# Your objective
From the entries that follow, copy each line in which "directions" appears.

**** Supplied entries

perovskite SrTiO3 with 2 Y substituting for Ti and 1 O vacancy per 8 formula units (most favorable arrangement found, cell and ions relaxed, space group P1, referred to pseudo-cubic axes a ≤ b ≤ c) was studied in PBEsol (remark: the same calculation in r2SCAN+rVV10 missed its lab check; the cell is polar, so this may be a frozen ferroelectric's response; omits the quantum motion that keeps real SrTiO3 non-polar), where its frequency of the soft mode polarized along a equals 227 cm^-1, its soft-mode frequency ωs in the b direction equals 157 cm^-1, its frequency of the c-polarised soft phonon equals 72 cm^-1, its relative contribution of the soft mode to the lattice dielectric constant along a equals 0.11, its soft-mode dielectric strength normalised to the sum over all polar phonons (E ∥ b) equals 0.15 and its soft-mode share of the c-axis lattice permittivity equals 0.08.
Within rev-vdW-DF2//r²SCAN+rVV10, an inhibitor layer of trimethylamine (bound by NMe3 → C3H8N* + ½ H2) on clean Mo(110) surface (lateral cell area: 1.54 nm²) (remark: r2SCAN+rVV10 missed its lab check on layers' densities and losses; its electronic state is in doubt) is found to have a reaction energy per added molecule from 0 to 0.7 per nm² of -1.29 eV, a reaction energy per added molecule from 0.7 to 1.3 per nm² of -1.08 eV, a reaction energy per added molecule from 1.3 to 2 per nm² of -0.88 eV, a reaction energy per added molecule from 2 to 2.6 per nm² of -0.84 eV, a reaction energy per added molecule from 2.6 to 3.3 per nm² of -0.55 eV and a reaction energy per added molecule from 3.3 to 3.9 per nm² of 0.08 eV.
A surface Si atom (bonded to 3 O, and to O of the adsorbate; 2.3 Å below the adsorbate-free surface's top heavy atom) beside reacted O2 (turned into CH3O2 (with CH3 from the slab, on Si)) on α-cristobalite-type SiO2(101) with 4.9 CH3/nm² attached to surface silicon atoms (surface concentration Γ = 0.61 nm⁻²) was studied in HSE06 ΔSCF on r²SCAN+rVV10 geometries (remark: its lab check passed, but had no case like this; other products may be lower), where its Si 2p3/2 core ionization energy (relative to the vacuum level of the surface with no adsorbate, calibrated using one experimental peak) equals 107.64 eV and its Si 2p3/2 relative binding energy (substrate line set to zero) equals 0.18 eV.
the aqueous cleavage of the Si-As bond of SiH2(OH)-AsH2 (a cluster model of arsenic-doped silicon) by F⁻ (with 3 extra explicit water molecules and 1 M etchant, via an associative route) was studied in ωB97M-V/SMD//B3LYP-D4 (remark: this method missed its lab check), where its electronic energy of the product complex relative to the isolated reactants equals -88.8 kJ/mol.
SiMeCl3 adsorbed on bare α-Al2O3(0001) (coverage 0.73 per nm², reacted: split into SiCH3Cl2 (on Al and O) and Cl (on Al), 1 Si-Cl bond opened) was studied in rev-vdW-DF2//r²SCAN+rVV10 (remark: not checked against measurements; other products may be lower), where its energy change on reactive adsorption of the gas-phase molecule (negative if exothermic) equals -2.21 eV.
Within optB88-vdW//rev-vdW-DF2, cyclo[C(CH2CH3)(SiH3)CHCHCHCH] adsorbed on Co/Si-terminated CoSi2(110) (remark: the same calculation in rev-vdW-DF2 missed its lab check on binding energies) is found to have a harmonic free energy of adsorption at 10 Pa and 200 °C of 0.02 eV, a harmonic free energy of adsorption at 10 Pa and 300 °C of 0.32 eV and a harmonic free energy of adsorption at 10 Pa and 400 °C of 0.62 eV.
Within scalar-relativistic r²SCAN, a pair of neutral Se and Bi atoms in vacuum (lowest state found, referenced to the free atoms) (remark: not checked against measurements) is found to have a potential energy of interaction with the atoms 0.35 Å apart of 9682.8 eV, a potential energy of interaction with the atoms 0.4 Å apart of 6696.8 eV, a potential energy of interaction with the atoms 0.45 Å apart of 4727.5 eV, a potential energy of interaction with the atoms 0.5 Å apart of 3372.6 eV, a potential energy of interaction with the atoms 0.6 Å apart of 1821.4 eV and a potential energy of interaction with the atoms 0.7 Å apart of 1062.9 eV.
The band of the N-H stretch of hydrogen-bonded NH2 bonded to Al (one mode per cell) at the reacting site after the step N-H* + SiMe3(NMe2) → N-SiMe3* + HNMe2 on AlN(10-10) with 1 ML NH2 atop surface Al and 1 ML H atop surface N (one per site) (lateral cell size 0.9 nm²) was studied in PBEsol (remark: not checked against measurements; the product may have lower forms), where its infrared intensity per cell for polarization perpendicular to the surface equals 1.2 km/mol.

********
**** Supplied entries

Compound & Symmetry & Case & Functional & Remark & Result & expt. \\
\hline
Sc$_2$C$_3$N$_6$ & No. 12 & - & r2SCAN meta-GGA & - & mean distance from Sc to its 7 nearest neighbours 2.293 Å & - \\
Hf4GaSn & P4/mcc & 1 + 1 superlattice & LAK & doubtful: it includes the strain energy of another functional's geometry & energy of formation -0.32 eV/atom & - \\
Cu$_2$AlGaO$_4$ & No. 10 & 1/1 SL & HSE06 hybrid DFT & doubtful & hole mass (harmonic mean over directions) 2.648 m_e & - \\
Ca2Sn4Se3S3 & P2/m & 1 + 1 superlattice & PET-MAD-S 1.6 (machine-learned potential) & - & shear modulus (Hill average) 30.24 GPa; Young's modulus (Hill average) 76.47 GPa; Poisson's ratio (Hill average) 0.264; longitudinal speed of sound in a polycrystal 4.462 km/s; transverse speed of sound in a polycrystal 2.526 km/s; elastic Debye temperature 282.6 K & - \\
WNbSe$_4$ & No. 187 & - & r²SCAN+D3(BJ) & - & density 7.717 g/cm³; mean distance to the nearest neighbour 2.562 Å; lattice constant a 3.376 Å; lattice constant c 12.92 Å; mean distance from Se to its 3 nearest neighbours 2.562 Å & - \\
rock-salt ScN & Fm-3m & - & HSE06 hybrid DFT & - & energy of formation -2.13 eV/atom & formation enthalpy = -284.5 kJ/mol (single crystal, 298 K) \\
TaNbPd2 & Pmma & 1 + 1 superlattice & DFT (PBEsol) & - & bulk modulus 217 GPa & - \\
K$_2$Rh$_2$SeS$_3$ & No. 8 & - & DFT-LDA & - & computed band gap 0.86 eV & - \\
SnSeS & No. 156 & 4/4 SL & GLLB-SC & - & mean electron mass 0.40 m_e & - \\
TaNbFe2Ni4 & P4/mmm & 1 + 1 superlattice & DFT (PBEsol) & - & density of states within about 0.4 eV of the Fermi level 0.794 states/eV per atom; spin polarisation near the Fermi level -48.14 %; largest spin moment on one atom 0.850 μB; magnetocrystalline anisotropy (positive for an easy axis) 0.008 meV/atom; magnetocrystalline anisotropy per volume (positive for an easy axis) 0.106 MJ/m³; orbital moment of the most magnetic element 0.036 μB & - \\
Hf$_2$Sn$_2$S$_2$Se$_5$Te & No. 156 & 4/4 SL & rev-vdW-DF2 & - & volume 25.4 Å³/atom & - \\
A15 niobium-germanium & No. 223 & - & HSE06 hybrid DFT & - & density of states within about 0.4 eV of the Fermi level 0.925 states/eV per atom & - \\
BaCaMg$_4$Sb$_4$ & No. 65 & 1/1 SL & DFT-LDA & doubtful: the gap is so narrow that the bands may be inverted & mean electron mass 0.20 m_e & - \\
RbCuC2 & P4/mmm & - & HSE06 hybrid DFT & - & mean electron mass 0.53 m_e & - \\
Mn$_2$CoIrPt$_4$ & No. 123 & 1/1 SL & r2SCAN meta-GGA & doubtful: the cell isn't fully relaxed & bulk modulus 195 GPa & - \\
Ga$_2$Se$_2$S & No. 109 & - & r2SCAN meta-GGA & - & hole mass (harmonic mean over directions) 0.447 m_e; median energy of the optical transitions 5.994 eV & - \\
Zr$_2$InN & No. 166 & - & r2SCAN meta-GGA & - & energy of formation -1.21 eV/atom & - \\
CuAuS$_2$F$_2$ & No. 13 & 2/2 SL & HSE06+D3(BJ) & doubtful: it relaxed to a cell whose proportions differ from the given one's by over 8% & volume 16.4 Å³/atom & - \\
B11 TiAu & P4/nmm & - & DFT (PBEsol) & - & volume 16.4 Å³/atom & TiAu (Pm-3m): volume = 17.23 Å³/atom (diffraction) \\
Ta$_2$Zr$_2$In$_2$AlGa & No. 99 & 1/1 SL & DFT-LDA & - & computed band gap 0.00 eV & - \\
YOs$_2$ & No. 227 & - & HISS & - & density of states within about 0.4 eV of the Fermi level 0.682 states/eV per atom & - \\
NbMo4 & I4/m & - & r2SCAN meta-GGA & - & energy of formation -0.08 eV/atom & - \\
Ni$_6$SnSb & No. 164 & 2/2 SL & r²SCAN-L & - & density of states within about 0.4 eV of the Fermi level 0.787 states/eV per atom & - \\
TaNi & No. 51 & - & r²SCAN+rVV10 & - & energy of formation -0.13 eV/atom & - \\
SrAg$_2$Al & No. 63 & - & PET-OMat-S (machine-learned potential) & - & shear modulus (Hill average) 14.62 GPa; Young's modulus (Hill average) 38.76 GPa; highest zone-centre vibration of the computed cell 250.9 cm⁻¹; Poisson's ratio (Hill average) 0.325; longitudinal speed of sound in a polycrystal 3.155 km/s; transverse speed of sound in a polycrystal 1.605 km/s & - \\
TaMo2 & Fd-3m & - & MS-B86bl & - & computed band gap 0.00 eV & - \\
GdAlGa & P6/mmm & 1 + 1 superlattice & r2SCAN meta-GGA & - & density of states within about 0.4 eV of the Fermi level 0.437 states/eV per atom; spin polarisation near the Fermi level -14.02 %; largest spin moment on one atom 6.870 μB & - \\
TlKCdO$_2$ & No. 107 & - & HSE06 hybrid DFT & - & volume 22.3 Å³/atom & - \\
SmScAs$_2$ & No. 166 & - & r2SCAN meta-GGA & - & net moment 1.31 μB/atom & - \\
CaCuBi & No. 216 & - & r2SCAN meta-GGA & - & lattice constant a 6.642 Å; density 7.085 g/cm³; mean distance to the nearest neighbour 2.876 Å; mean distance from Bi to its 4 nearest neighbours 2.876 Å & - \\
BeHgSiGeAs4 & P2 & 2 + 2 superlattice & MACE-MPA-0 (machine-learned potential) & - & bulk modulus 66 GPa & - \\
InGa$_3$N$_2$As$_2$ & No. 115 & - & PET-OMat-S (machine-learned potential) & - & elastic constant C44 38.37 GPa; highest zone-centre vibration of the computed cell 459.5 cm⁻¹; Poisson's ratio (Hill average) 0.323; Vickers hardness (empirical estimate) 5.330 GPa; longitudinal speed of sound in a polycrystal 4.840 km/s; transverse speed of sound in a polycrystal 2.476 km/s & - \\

********

# Response to the exercise
Cu$_2$AlGaO$_4$ & No. 10 & 1/1 SL & HSE06 hybrid DFT & doubtful & hole mass (harmonic mean over directions) 2.648 m_e & - \\
Ga$_2$Se$_2$S & No. 109 & - & r2SCAN meta-GGA & - & hole mass (harmonic mean over directions) 0.447 m_e; median energy of the optical transitions 5.994 eV & - \\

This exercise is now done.